Meteorologists are worried about what future hurricane seasons may look like given the outcome of this year’s storms.

As of Thursday, 19 named storms have formed this year, with the addition of one unnamed subtropical storm that formed in January. The storm count has already surpassed the average of 14 storms per season, and there’s still more than a month left in the 2023 season. This year’s season has turned out to be an active one despite the forming of El Niño, which can decrease the number of storms.

El Niño is a climate pattern that starts with warm water building up in the tropical Pacific Ocean west of South America. El Niño usually warrants more wind shear, which decreases the number of storms forming in the Atlantic and leads to a “quieter than normal” hurricane season, according to WFLA Chief Meteorologist and Climate Specialist Jeff Berardelli.
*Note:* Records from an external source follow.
First-principles data

Formula & Case & Functional & Remark & NQCC C_Q for ¹⁷O [MHz] & Asymmetry parameter of the nuclear quadrupole interaction \\
\hline
InGaZnO$_{4}$ with an amorphous structure & O atom (bonded to 2 In, 1 Ga and 1 Zn; 3.65 Å from the defect) at an O vacancy (charge +2; the missing O was bonded to 3 In and 1 Ga; nearest metals Ga at 2.1 Å, In at 2.3 Å, In at 2.4 Å, In at 2.5 Å and Zn at 3.1 Å) & r²SCAN & such values missed their lab check; a learned potential made the glass; includes a lasting rearrangement of the glass & -3.32 & 0.21 \\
DFT results

Crystal  Symmetry  System  Theory  Result
BaVAsO6  P-31m  -  GGA-PBEsol  theoretical band gap 1.84 eV
CuAl3As2Se2  P-4m2, #115  -  PET-OMat-S (machine-learned potential)  formation energy -0.55 eV/atom
Sc4CoCu2Ga  R-3m  +1.2% biaxial strain in the (10-10) plane  HSE  theoretical band gap 0.00 eV
NbC  P-6m2, #187  +0.8% uniaxial strain parallel to [0001]  r²SCAN  density of states within about 0.2 eV of the Fermi level 0.797 states/eV per atom; mean Fermi velocity 3.704 10⁵ m/s; energy relative to the unstrained cell 1.278 meV/atom; uniaxial stress, positive in tension 4.887 GPa
RuNi2Pt2Pd  P4/mmm, #123  -  GGA-PBEsol  net magnetic moment 0.23 μB/atom
tetragonal rutile VO2  -  +−+− spin arrangement  WC  net magnetic moment 0.00 μB/atom
SrZrSe3  Pnma  +1% uniaxial strain along [001], other dimensions held  MACE-MPA-0 (machine-learned potential)  energy relative to the unstrained cell 0.657 meV/atom; uniaxial stress, positive in tension 0.785 GPa
RbLiHgTe2  I-4m2, #119  with the lattice vectors of CsLiHgTe2  GGA-PBEsol  bulk modulus 16 GPa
DFT results

Within ωB97X-D3(BJ), gaseous TeO2Cl2⁺ (doublet, cation of: dichlorodioxotellurium) is found to have an O-Te-O bond angle of 110 °.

First-principles data

[r2SCAN meta-GGA] Cu₂MoO₄(O₂) [P2/c]: magnetic moment = 0.0 μB per atom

However, this year, the climate phenomenon was in an “unprecedented battle” with the “exceedingly hot water temperatures in the Atlantic,” Berardelli said, and meteorologists were unsure which climate component would win out during the hurricane season, as warm water temperatures can lead to a more active hurricane season.

With more than a month left in the season, it appears that the warm Atlantic waters won the battle against El Niño’s wind shear. Berardelli told Newsweek that is a concerning sign for the future.
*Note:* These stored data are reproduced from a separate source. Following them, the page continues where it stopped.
{"compound": "ordered Ta0.5Nb0.5Ru", "space_group": "P4/mmm", "method": "PBEsol", "volume [Å³ per atom]": 15.6}
{"compound": "Rb", "space_group": "Im-3m", "method": "PW91", "volume [Å³ per atom]": 74.1, "experiment": "volume 88.14 Å³/atom (77 K, diffraction)"}
{"compound": "diamond (C)", "system": "(001) plane strained biaxially by -0.8%", "method": "SCC-DFTB (tight binding)", "volume [Å³ per atom]": 5.6, "experiment": "unstrained C (Fd-3m): volume 5.67 Å³/atom (323 K, diffraction)"}
{"compound": "VTi2CN2", "space_group": "I4/mmm", "method": "r2SCAN", "volume [Å³ per atom]": 9.3}
{"compound": "Au", "system": "(110) plane strained biaxially by +3%", "method": "MACE-MPA-0 (machine-learned potential)", "volume [Å³ per atom]": 18.5, "experiment": "unstrained Au (Fm-3m): volume 16.96 Å³/atom (diffraction)"}
{"compound": "ordered Rb0.25K0.75Br", "space_group": "Pm-3m", "method": "PBEsol", "volume [Å³ per atom]": 36.6}
{"compound": "NaNCO", "space_group": "R3m", "system": "(0001) plane strained biaxially by +1%", "method": "PBEsol", "volume [Å³ per atom]": 14.4, "experiment": "unstrained NaNCO (R3m): volume 13.93 Å³/atom (diffraction)"}
{"compound": "ZrMo2CN2", "space_group": "P3m1", "method": "r2SCAN", "volume [Å³ per atom]": 10.9}
{"compound": "stishovite (SiO2)", "space_group": "P42/mnm", "method": "revPBE", "volume [Å³ per atom]": 8.2, "experiment": "volume 7.79 Å³/atom (diffraction)"}
{"compound": "magnesium lithium oxide MgLi2O2", "space_group": "P-3m1", "method": "PBE+D3(BJ)", "volume [Å³ per atom]": 8.3}
{"compound": "ZrSiS", "space_group": "P4/nmm", "method": "PBEsol", "volume [Å³ per atom]": 16.6, "experiment": "volume 16.86 Å³/atom (diffraction)"}
{"compound": "ScInN2", "space_group": "P3m1", "system": "-2% biaxial strain in the (0001) plane", "method": "PBEsol", "volume [Å³ per atom]": 14.5}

“If this year is any hint as to what the future holds because of the warm waters’ ability to make active hurricane seasons and El Niño’s inability to beat it…that’s a concern,” Berardelli said. “We could continue to see these very active Atlantic seasons like what we’ve seen this summer.”

The season is a bad sign of what the future might bring.

“It doesn’t bode well for future years,” Berardelli said. “The Atlantic may not be nearly as warm [in the future] because it was so off-the-charts hot. We couldn’t have imagined it being this warm. But it doesn’t bode well for heading into the future because the Atlantic is not going to cool down below normal. If anything, it’s going to slowly trend warmer over the decades.”

Although El Niño was unable to counter the warmer temperatures that caused the active season, it did mitigate the season from “being an absolute catastrophe” by keeping the storms on the weak side, Berardelli said. Many of this year’s storms have been weaker than usual, outside of a few strong storms such as Hurricane Idalia, which tore through Florida’s western coast in August as a Category 3 hurricane.

“It’s conceivable…that El Niño has helped to mitigate the intensity of this season,” Berardelli said. “I would’ve hated to see water temperatures as hot as they were not in El Niño because then all bets are off without an El Niño to at least slow or quiet the extraordinary amount of potential.”

Berardelli warned that with still five weeks left in the season, there is plenty of potential for strong storms to develop before November 30.